The biggest child is sat doing this listening to Neu!

During the course of the morning shop round Birkenhead I slipped into HMV for a few minutes. The shop in The Grange Precinct is always fairly depressing but this felt more so. The was a clearance house air about the place and the diminishing music all up for sale. that didn’t stop me buying and I came away with four CDs I probably did not need.

But the CDs included the last Husker Du album Warehouse:Songs and Stories. Now I may have said this before (its up there with my top ten lessons on rock’n’roll – along with don’t change your guitar during a gig) but there is a good argument that once Husker Du laid down their guitars and drum kit that was it for rock and roll. After them we have only been dealing with pale imitations, boys and girls, just repeating the same old pose.
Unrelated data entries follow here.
Calculated properties

We ran SevenNet-l3i5 (machine-learned potential) on Tl2RbGd3S6 (C2/m, #12) (remark: without LO-TO splitting) and found that its highest phonon wavenumber at q = 0 (without LO–TO splitting) is 246 1/cm.
We ran PET-OMAD-S (machine-learned potential) on ZrV2Mg2 (I4/mmm, #139) (remark: not the ground state; without LO-TO splitting) and found that its highest phonon wavenumber at q = 0 (without LO–TO splitting) is 252 1/cm.
When Be3HgS3Se (R3m, #160) (uniaxial strain ε = -2% along [11-20]) is calculated with r2SCAN (remark: without LO-TO splitting), the highest phonon wavenumber at q = 0 (without LO–TO splitting) is 648 1/cm.
We ran r2SCAN+rVV10 on Ge6SSeTe4 (P3m1) (remark: without LO-TO splitting) and found that its highest phonon wavenumber at q = 0 (without LO–TO splitting) is 231 1/cm.
When SnPb2MgS4 (C2/m, #12) is calculated with r2SCAN (remark: without LO-TO splitting), the highest phonon wavenumber at q = 0 (without LO–TO splitting) is 252 1/cm.
When AgCuGeS2Te (Cm, #8) ((010)-plane biaxial strain: +3%, cell clamped out of plane) is calculated with PET-MAD-S 1.6 (machine-learned potential) (remark: without LO-TO splitting), the highest phonon wavenumber at q = 0 (without LO–TO splitting) is 334 1/cm.
We ran MACE-MPA-0 (machine-learned potential) on RbMgAuS2 (Cmme) (remark: without LO-TO splitting) and found that its highest phonon wavenumber at q = 0 (without LO–TO splitting) is 331 1/cm.
We ran GFN1-xTB (tight binding) on beta-Sn (remark: without LO-TO splitting) and found that its highest phonon wavenumber at q = 0 (without LO–TO splitting) is 208 1/cm. Experiment gives it a highest zone-centre phonon of 126.6 cm⁻¹ (β-Sn, Γ5 mode, zero-pressure value of fit to pressure data, Raman spectroscopy).
When GaP (I4/m, #87) (P = 1 GPa) is calculated with r2SCAN (remark: without LO-TO splitting), the highest phonon wavenumber at q = 0 (without LO–TO splitting) is 389 1/cm. Experimentally, GaP (F-43m) at ambient pressure has a highest zone-centre phonon of 364.8 cm⁻¹ (far-infrared ellipsometry).
We ran PBEsol on HgZn6S6Se (R3m, #160) (remark: without LO-TO splitting) and found that its highest phonon wavenumber at q = 0 (without LO–TO splitting) is 335 1/cm.
When InSe (C2/m) (+1.5% biaxial strain in the (100) plane, other dimensions held) is calculated with HSE06+D3 (remark: without LO-TO splitting), the highest phonon wavenumber at q = 0 (without LO–TO splitting) is 224 1/cm. In the lab, unstrained InSe (gamma (layered), R3m) shows a highest zone-centre phonon of 227 cm⁻¹ (Raman).
We ran PET-OMat-S (machine-learned potential) on In4GaAs3Sb2 (R3m) (at 3 GPa) (remark: without LO-TO splitting) and found that its highest phonon wavenumber at q = 0 (without LO–TO splitting) is 220 1/cm.
We ran PBEsol on V2MgO6 (C2/m, #12) (-0.8% isotropic strain within the (010) plane) (remark: without LO-TO splitting) and found that its highest phonon wavenumber at q = 0 (without LO–TO splitting) is 1003 1/cm. Experimentally, unstrained V2MgO6 (C2/m) has a highest zone-centre phonon of 925 cm⁻¹ (powder, Raman).
We ran HSE06 on Sn4ZnMg7 (P-43m, #215) (with the lattice vectors of Mg7ZnGe4) (remark: without LO-TO splitting) and found that its highest phonon wavenumber at q = 0 (without LO–TO splitting) is 345 1/cm.
We ran PBEsol on RhPSe (P213) (remark: without LO-TO splitting) and found that its highest phonon wavenumber at q = 0 (without LO–TO splitting) is 391 1/cm.
When Mo5V3 (P4/mmm, #123) ((001)-plane biaxial strain: -1.5%, cell clamped out of plane) is calculated with r2SCAN (remark: without LO-TO splitting), the highest phonon wavenumber at q = 0 (without LO–TO splitting) is 317 1/cm.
With HSE06+D3(BJ), we obtain for a Nb-on-In substitution (Nb_In) in beta-indium(II) selenide (substitution level 1/16) a calculated largest gap near EF of 1.125 eV, a calculated highest occupied to lowest unoccupied eigenvalue gap of 1.125 eV, a net spin magnetization integrated over the cell of 2 Bohr magnetons and a largest local magnetic moment (spin contribution) of 1.321 Bohr magnetons. As measured, undoped InSe (P63/mmc) has a band gap of 1.28 eV. Calculations on a neutral missing In atom (v_In) (site 2 of 2) in ZnIn2TiO6 (R3, #146) (40-atom simulation cell) with DFT (r2SCAN) yield a calculated largest gap near EF of 2.255 eV and a calculated highest occupied to lowest unoccupied eigenvalue gap of 0.343 eV. Calculations on a S-on-O substitution (S_O) (site 1 of 2) in MgAl2TiO6 (R3, #146) (substitution level 1/24) with hybrid DFT (HSE06) yield a calculated largest gap near EF of 3.960 eV and a calculated highest occupied to lowest unoccupied eigenvalue gap of 3.960 eV. With hybrid DFT (HSE06), we obtain for MnAlB (C2/m, #12) a calculated largest gap near EF of 0.658 eV and a calculated highest occupied to lowest unoccupied eigenvalue gap of 0.658 eV. With rVV10, we obtain for As substituting for Se (site 6 of 6) in W2Se3Te (P1) (1 in 12) a calculated largest gap near EF of 0.697 eV and a calculated highest occupied to lowest unoccupied eigenvalue gap of 0.000 eV. With hybrid DFT (HSE06), we obtain for delafossite copper(I) gallium oxide (R-3m, #166) a calculated largest gap near EF of 2.423 eV and a calculated highest occupied to lowest unoccupied eigenvalue gap of 2.423 eV. Experimentally, it has a band gap of 2.55 eV (powder, optical absorption). With GAM, we obtain for Cl substituting for S (site 2 of 5) in MgCd4S5 (Cm) (1 in 15) (remark: doubtful: the moment doesn't fit the electron count, so bands are partly filled on this k-mesh) a calculated largest gap near EF of 1.281 eV and a calculated highest occupied to lowest unoccupied eigenvalue gap of 0.000 eV. Calculations on CdSnO3 (cadmium metastannate) (Pnma, #62) with ωB97X yield a calculated largest gap near EF of 7.465 eV and a calculated highest occupied to lowest unoccupied eigenvalue gap of 7.465 eV. When it is measured, the band gap is 3.0 eV (powder). With hybrid DFT (HSE06), we obtain for a Re-on-Ag substitution (Re_Ag) in chalcopyrite silver gallium diselenide (25% Re-doped) a calculated largest gap near EF of 0.215 eV and a calculated highest occupied to lowest unoccupied eigenvalue gap of 0.000 eV. Experiment gives undoped AgGaSe2 (I-42d) a band gap of 1.8 eV. Calculations on Pb3Cd2S5 (C2/m, #12) with hybrid DFT (HSE06) yield a calculated largest gap near EF of 1.475 eV and a calculated highest occupied to lowest unoccupied eigenvalue gap of 1.475 eV. With hybrid DFT (HSE06), we obtain for a Ge-on-N substitution (Ge_N) in Ba3ZnN2O (P4/mmm, #123) (substitution level 1/8) a calculated largest gap near EF of 0.864 eV, a calculated highest occupied to lowest unoccupied eigenvalue gap of 0.000 eV, a net spin magnetization integrated over the cell of 1 Bohr magnetons and a largest local magnetic moment (spin contribution) of 0.183 Bohr magnetons. Calculations on a neutral missing Ra atom (v_Ra) in Ra2ZnBi2 (C2/c, #15) (30-atom simulation cell) with hybrid DFT (HSE06) yield a calculated largest gap near EF of 0.706 eV and a calculated highest occupied to lowest unoccupied eigenvalue gap of 0.000 eV.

Warehouse:Song and Stories wasn’t their best album but it finishes with one of those songs in which the whole noise that is made by drums and young men hitting guitars very hard mesh into some sort of glorious whole. There was a lot going on in the band at the time. Two gay men who may or may not have been in a relationship and now hated each other, drugs and a bass player with a great moustache who wanted to be a chef.

The song, You can live at home, has as its coda the words keep walking away which are howled out by drummer Grant Hart as Bob Mould seems to take hold everyof  guitar there was in the studio and beat the living daylights out of it. It is a great corruscating painful noise and after it had finished all they could do was walk away from each other without being able to do anything quite as good later.

Years after it came out we went to see a band called Zu Zu’s Petals play in a hall in Reading. It was only when we got there we realised they were supporting Nova Mob, the band Grant Hart formed after Husker Du fell apart. They were brilliant.